[Opening Supplied passage section]
Evangelism and the Gift of Missionary (Part 1)

Last week, as I was returning from Australia, I began to read Acts of the Holy Spirit by C. Peter Wagner (2000). The author is a former professor of Church Growth at Fuller Theological Seminary, where he served on the faculty for nearly thirty years. (Notable graduates of Fuller include Bill Bright, Rick Warren, John Piper and Rob Bell.)

Wagner’s book is a chapter-by-chapter commentary on the book of Acts with two special twists. First, he places strong emphasis on the supernatural gifts of the Holy Spirit, discussing the extent to which these gifts are present in the Church today. Second, he deals extensively with issues of contextualization – the challenges faced by missionaries as they bring the good news of Jesus Christ into human cultures radically different from their own.

With respect to the Holy Spirit, Wagner began his academic career as a cessationist. That is, he believed that miraculous gifts of tongues, prophesy and healing ceased to be part of normal Christian experience after the age of the apostles. During his tenure at Fuller, however, he revised his views and became a continuationist, believing that many modern-day displays of miraculous gifts are authentic.

The tension between cessationism and continuationism is a fascinating and important subject, but we will leave that to another day. Here I will summarize some of Wagner’s comments on evangelism and culture.

Wagner describes three different kinds of evangelism, which he designates E-1, E-2, and E-3.

  • E-1 evangelism is monocultural. An E-1 evangelist shares his faith with other people within his own people group. No significant barriers of language or culture are crossed.
  • E-2 evangelism crosses mild cultural barriers. An example of E-2 evangelism would be an Anglo-American preaching the gospel in Australia.
  • E-3 evangelism means carrying the gospel to radically different culture. For example, a Canadian missionary serving in China. Or a British pastor reaching out to Hindus and Muslims in London.

This classification as E-1, E-2 and E-3 is a fairly standard terminology not invented by the author. But he does make two major points which I found interesting and compelling.
[Closing Supplied passage section]
▶ _What is expected_:
According to the article on evangelism and the gift of missionary, why does E-1 evangelism count as monocultural? Explain in one or two sentences.
[Opening Data block section]
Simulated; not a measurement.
{"material": "P2/c InNbO₄(110) on F-43m BN(110)", "family": "junctions of semiconductors and insulators", "design": {"substrate": "BN F-43m", "film": "InNbO4", "fit": 1}, "method": "One abrupt interface between two stoichiometric slabs in vacuum, at 0 K, with the film strained to the substrate. Indices are on the axes of each space group's standard setting. Each crystal was relaxed beforehand in r²SCAN+rVV10 in VASP. The learned potential PET-MAD ranked its faces and endings, and with D3 chose the arrangement, and but for magnetic metals and some other magnets set the film's thinning and inner displacements and each slab's far face, which DFT holds as they are. r²SCAN+rVV10 in our DFT code (PAW, 480 eV, dipole correction) relaxed up to 6 Å on each side of the interface, and the same atoms of each slab alone, for up to three pairs of endings. The values are those of the pair with the highest work of separation less the cost of its two cuts, which is the potential's less what the bare slabs gain in DFT. Band edges are those of the unstrained bulk crystals in HSE06, plus any spin–orbit shift from r²SCAN in VASP, lined up by the atoms' potentials in each slab's middle, and followed to the interface along any field there.", "check_against_measurements": {"summary": "The valence offsets were compared with published measurements on 103 pairs, whatever face was measured, and the conduction offsets on 40, many of them derived from measured gaps. They were 0.91 and 0.93 eV off (root mean square). Half of the valence offsets were within 0.38 eV, but 19 missed by over 1 eV, and the worst by 3.9 eV. Sorted afterwards, those with a face that is said to be made neutral by a partly filled plane, or with a warning of a field, did no better than predicting no change, and those with a gap of over 6 eV were about 1.2 eV off. The work and the dipole are unchecked. About a fifth of the library was added after this comparison: most of its magnets, ordered alloys and semimetals, every crystal of over 24 atoms, and those with Pr, Nd or a noble gas.", "properties": {"valence offset": {"bar": "missed, with a mean error in a change of 0.92 eV, against a bar of 0.35 and 1.76 for predicting no change", "least_change_taken_as_resolved": "0.95 eV"}, "conduction offset": {"bar": "missed, with a mean error in a change of 0.70 eV, against a bar of 0.35 and 1.42 for predicting no change", "least_change_taken_as_resolved": "0.95 eV"}}}, "known_limit": "Our DFT code often warns that a k-mesh, which is shifted off Γ, lacks the crystal's symmetry. For 107 bulk crystals with that warning, the HSE06 gaps were within 0.1 eV of VASP's. Its effect on the slabs is untested.", "warnings": ["Nothing tests how far the two crystals would react in time, or whether this interface could be grown. Other faces, endings or oxygen contents can give very different values."], "caution": "Some of these results are doubtful; see the notes after them.", "substrate": {"formula": "BN", "space_group": "F-43m", "lattice_lengths_A": [3.611, 3.611, 3.611], "face": "(110)", "cells_in_the_ending": 1, "outer_planes_before_relaxing": "BN, BN at 1.3 Å, BN at 2.6 Å", "on_the_relaxed_bare_face": "each element's outermost atom lies at a depth of 0.0 Å for N and 0.2 Å for B", "hse06_gap_eV": 5.79, "r2scan_rvv10_gap_without_spin_orbit_coupling_eV": 4.96, "spin_orbit_coupling_included": false, "bare_ionisation_energy_eV": 7.95, "bare_electron_affinity_eV": 2.16}, "film": {"formula": "InNbO4", "space_group": "P2/c", "lattice_lengths_A": [4.849, 5.783, 5.146], "face": "(110)", "cells_in_the_ending": 1, "outer_planes_before_relaxing": "InNbO₂, O₂ at 0.8 Å, O₂ at 2.0 Å, InNbO₂ at 2.7 Å", "on_the_relaxed_bare_face": "each element's outermost atom lies at a depth of 0.0 Å for O, 0.7 Å for In and 0.8 Å for Nb", "note": "The lattice lengths are the unstrained crystal's, and the bare levels the strained film's.", "hse06_gap_eV": 4.87, "r2scan_rvv10_gap_without_spin_orbit_coupling_eV": 3.82, "spin_orbit_coupling_included": true, "bare_ionisation_energy_eV": 8.32, "bare_electron_affinity_eV": 3.45}, "fit": "1 cell of InNbO₄(110) on 4 of BN(110), with [001] along [1-10], in 36.9 Å² and 148 atoms; the film is strained by −0.7% and −4.4% in the plane and +3.2% along its normal", "values": {"valence_offset_eV": -1.76, "conduction_offset_eV": -2.69, "work_of_separation_J_per_m2": 1.83, "shortest_distance_across_A": 1.49, "interface_dipole_eV": -1.4, "alignment": "staggered (type II), with the lower conduction edge in InNbO₄ and the higher valence edge in BN"}, "standard_errors": {}, "definitions": {"valence_offset_eV": "The film's valence edge less the substrate's.", "conduction_offset_eV": "The film's conduction edge less the substrate's.", "work_of_separation_J_per_m2": "The energy to part the interface into two relaxed slabs, with the film still strained.", "shortest_distance_across_A": "The shortest distance between an atom of the substrate and one of the film.", "interface_dipole_eV": "How far joining raises the film's levels against the substrate's, from where a common vacuum level puts them."}, "search": ["the learned potential PET-MAD, with D3's dispersion, relaxed 32 placings, and has a work of separation of 1.84 J/m² for this one", "BN ends, before relaxing and in one cell of its face, in BN, BN at 1.3 Å, BN at 2.6 Å", "InNbO₄ ends, before relaxing and in one cell of its face, in InNbO₂, O₂ at 0.8 Å, O₂ at 2.0 Å, InNbO₂ at 2.7 Å"], "other_endings": [], "bonding": "shortest distance across 1.49 Å (O–B, the film's atom first); contacts within 1.17 times their covalent radii and 0.7 Å of both atoms' shortest: O–B 5.4 per nm² at 1.49–1.50 Å, Nb–N 2.7 per nm² at 2.11 Å, In–N 2.7 per nm² at 2.13 Å, Nb–B 2.7 per nm² at 2.78 Å", "structure": {"cell_A": [[5.106, 0.0, 0.0], [0.0, 7.221, 0.0], [0.0, 0.0, 46.08]], "symbols": "B N B N B N B N B N B N B N B N B N B N B N B N B N B N B N B N B N B N B N B N B N B N B N B N B N B N B N B N B N B N B N B N B N B N B N B N B N B N B N B N B N B N B N B N O O Nb In O O O O In Nb O O O O Nb In O O O O In Nb O O O O Nb In O O O O In Nb O O O O Nb In O O O O In Nb O O O O Nb In O O O O In Nb O O", "substrate_atoms": 88, "positions_from_the_learned_potential_A": [[5.11, 3.42, 6.93], [1.28, 2.76, 6.72], [1.28, 1.8, 7.94], [5.11, 0.92, 7.96], [0.0, 7.22, 9.28], [1.28, 2.71, 9.26], [1.28, 1.81, 10.53], [0.0, 0.9, 10.53], [0.0, 3.61, 11.81], [1.28, 2.71, 11.81], [1.28, 1.81, 13.08], [0.0, 0.9, 13.08], [0.0, 0.0, 14.36], [1.28, 2.71, 14.36], [1.28, 1.81, 15.64], [0.0, 0.9, 15.64], [0.0, 7.22, 16.91], [1.28, 2.71, 16.89], [1.28, 1.8, 18.2], [0.0, 0.91, 18.17], [0.02, 0.02, 19.48], [1.27, 2.73, 19.37], [5.11, 7.03, 6.93], [1.28, 6.38, 6.72], [1.28, 5.41, 7.94], [5.11, 4.53, 7.96], [0.0, 3.61, 9.28], [1.28, 6.32, 9.26], [1.28, 5.42, 10.53], [0.0, 4.51, 10.53], [0.0, 7.22, 11.81], [1.28, 6.32, 11.81], [1.28, 5.42, 13.08], [0.0, 4.51, 13.08], [0.0, 3.61, 14.36], [1.28, 6.32, 14.36], [1.28, 5.42, 15.64], [0.0, 4.51, 15.64], [0.0, 3.61, 16.89], [1.28, 6.31, 16.9], [1.28, 5.43, 18.24], [5.1, 4.53, 18.21], [0.04, 3.4, 19.19], [1.27, 6.38, 19.44], [2.55, 3.42, 6.93], [3.83, 2.76, 6.72], [3.83, 1.8, 7.94], [2.55, 0.92, 7.96], [2.55, 7.22, 9.28], [3.83, 2.71, 9.26], [3.83, 1.81, 10.53], [2.55, 0.9, 10.53], [2.55, 3.61, 11.81], [3.83, 2.71, 11.81], [3.83, 1.81, 13.08], [2.55, 0.9, 13.08], [2.55, 0.0, 14.36], [3.83, 2.71, 14.36], [3.83, 1.81, 15.64], [2.55, 0.9, 15.64], [2.55, 7.21, 16.89], [3.83, 2.71, 16.9], [3.84, 1.77, 18.17], [2.56, 0.9, 18.19], [2.52, 7.03, 19.23], [3.84, 2.7, 19.39], [2.55, 7.03, 6.93], [3.83, 6.38, 6.72], [3.83, 5.41, 7.94], [2.55, 4.53, 7.96], [2.55, 3.61, 9.28], [3.83, 6.32, 9.26], [3.83, 5.42, 10.53], [2.55, 4.51, 10.53], [2.55, 7.22, 11.81], [3.83, 6.32, 11.81], [3.83, 5.42, 13.08], [2.55, 4.51, 13.08], [2.55, 3.61, 14.36], [3.83, 6.32, 14.36], [3.83, 5.42, 15.64], [2.55, 4.51, 15.64], [2.55, 3.62, 16.93], [3.83, 6.31, 16.91], [3.82, 5.4, 18.21], [2.55, 4.53, 18.23], [2.52, 3.54, 19.52], [3.82, 6.36, 19.43], [1.98, 2.97, 39.32], [1.39, 6.34, 39.36], [1.44, 4.62, 38.57], [1.74, 1.03, 38.66], [4.83, 4.19, 38.19], [3.6, 0.38, 38.04], [2.29, 4.89, 36.93], [0.76, 1.39, 36.83], [4.15, 4.07, 36.23], [4.21, 0.48, 36.34], [4.98, 6.01, 36.01], [3.25, 2.26, 35.97], [2.59, 0.07, 35.17], [0.8, 3.55, 35.08], [1.65, 1.89, 34.81], [1.57, 5.54, 34.83], [0.05, 0.93, 34.36], [3.37, 4.56, 34.19], [2.39, 2.02, 33.11], [0.65, 5.64, 32.93], [4.19, 1.03, 32.48], [4.15, 4.68, 32.49], [4.96, 2.99, 32.21], [3.19, 6.49, 32.17], [2.57, 4.31, 31.3], [0.8, 0.59, 31.25], [1.6, 6.13, 30.98], [1.56, 2.56, 30.99], [5.1, 5.16, 30.54], [3.37, 1.57, 30.36], [2.34, 6.26, 29.28], [0.6, 2.66, 29.1], [4.14, 5.27, 28.64], [4.1, 1.7, 28.66], [4.91, 0.01, 28.38], [3.14, 3.51, 28.33], [2.52, 1.33, 27.47], [0.75, 4.83, 27.42], [1.55, 3.15, 27.14], [1.51, 6.8, 27.16], [5.05, 2.18, 26.7], [3.32, 5.81, 26.53], [2.23, 3.31, 25.43], [0.58, 6.96, 25.26], [4.02, 2.27, 24.9], [4.13, 5.93, 24.87], [4.87, 4.21, 24.58], [3.05, 0.43, 24.58], [2.71, 5.54, 23.39], [0.3, 1.77, 23.25], [1.61, 0.33, 23.22], [1.4, 3.92, 23.22], [0.21, 6.27, 22.89], [2.86, 2.45, 23.02], [2.63, 0.38, 21.67], [5.07, 3.83, 21.68], [3.84, 5.68, 21.46], [4.03, 2.26, 21.46], [5.01, 0.79, 20.73], [2.66, 3.96, 20.92]], "relaxed_positions_A": [[5.11, 3.42, 6.93], [1.28, 2.76, 6.72], [1.28, 1.8, 7.94], [5.11, 0.92, 7.96], [0.0, 7.22, 9.28], [1.28, 2.71, 9.26], [1.28, 1.81, 10.53], [0.0, 0.9, 10.53], [0.0, 3.61, 11.81], [1.28, 2.71, 11.81], [1.28, 1.81, 13.08], [0.0, 0.9, 13.08], [0.0, 0.0, 14.36], [1.28, 2.71, 14.36], [1.28, 1.81, 15.64], [0.0, 0.9, 15.64], [0.0, 7.22, 16.92], [1.28, 2.71, 16.9], [1.27, 1.8, 18.21], [-0.0, 0.91, 18.18], [0.02, 0.02, 19.47], [1.27, 2.72, 19.41], [5.11, 7.03, 6.93], [1.28, 6.38, 6.72], [1.28, 5.41, 7.94], [5.11, 4.53, 7.96], [0.0, 3.61, 9.28], [1.28, 6.32, 9.26], [1.28, 5.42, 10.53], [0.0, 4.51, 10.53], [0.0, 7.22, 11.81], [1.28, 6.32, 11.81], [1.28, 5.42, 13.08], [0.0, 4.51, 13.08], [0.0, 3.61, 14.36], [1.28, 6.32, 14.36], [1.28, 5.42, 15.64], [0.0, 4.51, 15.64], [0.0, 3.6, 16.89], [1.27, 6.31, 16.91], [1.28, 5.42, 18.25], [5.1, 4.53, 18.22], [0.05, 3.41, 19.21], [1.26, 6.36, 19.47], [2.55, 3.42, 6.93], [3.83, 2.76, 6.72], [3.83, 1.8, 7.94], [2.55, 0.92, 7.96], [2.55, 7.22, 9.28], [3.83, 2.71, 9.26], [3.83, 1.81, 10.53], [2.55, 0.9, 10.53], [2.55, 3.61, 11.81], [3.83, 2.71, 11.81], [3.83, 1.81, 13.08], [2.55, 0.9, 13.08], [2.55, 0.0, 14.36], [3.83, 2.71, 14.36], [3.83, 1.81, 15.64], [2.55, 0.9, 15.64], [2.55, 7.2, 16.89], [3.83, 2.71, 16.91], [3.83, 1.78, 18.18], [2.55, 0.9, 18.2], [2.51, 7.04, 19.25], [3.84, 2.72, 19.41], [2.55, 7.03, 6.93], [3.83, 6.38, 6.72], [3.83, 5.41, 7.94], [2.55, 4.53, 7.96], [2.55, 3.61, 9.28], [3.83, 6.32, 9.26], [3.83, 5.42, 10.53], [2.55, 4.51, 10.53], [2.55, 7.22, 11.81], [3.83, 6.32, 11.81], [3.83, 5.42, 13.08], [2.55, 4.51, 13.08], [2.55, 3.61, 14.36], [3.83, 6.32, 14.36], [3.83, 5.42, 15.64], [2.55, 4.51, 15.64], [2.54, 3.62, 16.93], [3.83, 6.31, 16.91], [3.82, 5.4, 18.21], [2.56, 4.53, 18.24], [2.52, 3.55, 19.52], [3.82, 6.37, 19.43], [2.09, 2.98, 39.34], [1.49, 6.35, 39.38], [1.54, 4.64, 38.59], [1.84, 1.05, 38.68], [4.93, 4.21, 38.21], [3.71, 0.4, 38.06], [2.4, 4.91, 36.95], [0.86, 1.41, 36.84], [4.25, 4.09, 36.25], [4.31, 0.5, 36.35], [5.08, 6.02, 36.03], [3.35, 2.28, 35.99], [2.7, 0.08, 35.19], [0.9, 3.57, 35.09], [1.75, 1.9, 34.82], [1.68, 5.56, 34.85], [0.15, 0.94, 34.38], [3.47, 4.57, 34.2], [2.5, 2.03, 33.13], [0.76, 5.65, 32.95], [4.3, 1.04, 32.49], [4.25, 4.69, 32.51], [5.06, 3.01, 32.23], [3.29, 6.51, 32.18], [2.67, 4.33, 31.32], [0.9, 0.61, 31.27], [1.71, 6.14, 30.99], [1.67, 2.57, 31.01], [5.21, 5.18, 30.55], [3.47, 1.58, 30.38], [2.44, 6.27, 29.29], [0.71, 2.67, 29.12], [4.25, 5.28, 28.66], [4.2, 1.71, 28.68], [5.01, 0.03, 28.4], [3.24, 3.53, 28.35], [2.62, 1.34, 27.49], [0.85, 4.85, 27.44], [1.66, 3.16, 27.16], [1.62, 6.81, 27.18], [5.16, 2.2, 26.72], [3.42, 5.82, 26.55], [2.39, 3.35, 25.49], [0.67, 6.98, 25.27], [4.13, 2.3, 24.89], [4.24, 5.93, 24.88], [5.02, 4.22, 24.59], [3.15, 0.45, 24.6], [2.88, 5.57, 23.39], [0.35, 1.75, 23.25], [1.7, 0.37, 23.25], [1.48, 4.02, 23.07], [0.37, 6.22, 22.88], [2.87, 2.45, 23.06], [2.67, 0.43, 21.67], [5.06, 3.81, 21.67], [3.95, 5.7, 21.45], [4.02, 2.24, 21.45], [5.01, 0.77, 20.75], [2.66, 4.0, 20.95]], "largest_force_eV_per_A": 0.182}, "notes_on_the_results": {"warnings": ["The crystals have begun to react or mix, and the values include that. These atoms have lost at least half of their shortest bonds to their own crystal, and are bonded to the other: 1 O of InNbO₄ (from In to B)."]}, "run_times": ["structure search with the learned potential PET-MAD and D3 (148 atoms): 476 s on 16 vCPUs (AMD EPYC).", "r²SCAN+rVV10 potentials and edges of a bulk crystal in our DFT code, 2 runs (2 to 12 atoms): 5 to 7 s each on 16 vCPUs (AMD EPYC).", "HSE06 band edges of a bulk crystal in our DFT code, 2 runs (2 to 12 atoms): 6 to 10 s each on 16 vCPUs (AMD EPYC).", "r²SCAN+rVV10 relaxation of a slab in our DFT code, 4 runs (60 to 148 atoms): 34 to 554 s each on 16 vCPUs (AMD EPYC, Intel Xeon).", "r²SCAN+rVV10 single point of a slab in our DFT code, 3 runs (60 to 148 atoms): 27 to 245 s each on 16 vCPUs (AMD EPYC, Intel Xeon)."]}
[Closing Data block section]
▶ _Task output_:
E-1 evangelism is monocultural because the evangelist shares his faith with other people within his own people group. No significant barriers of language or culture are crossed.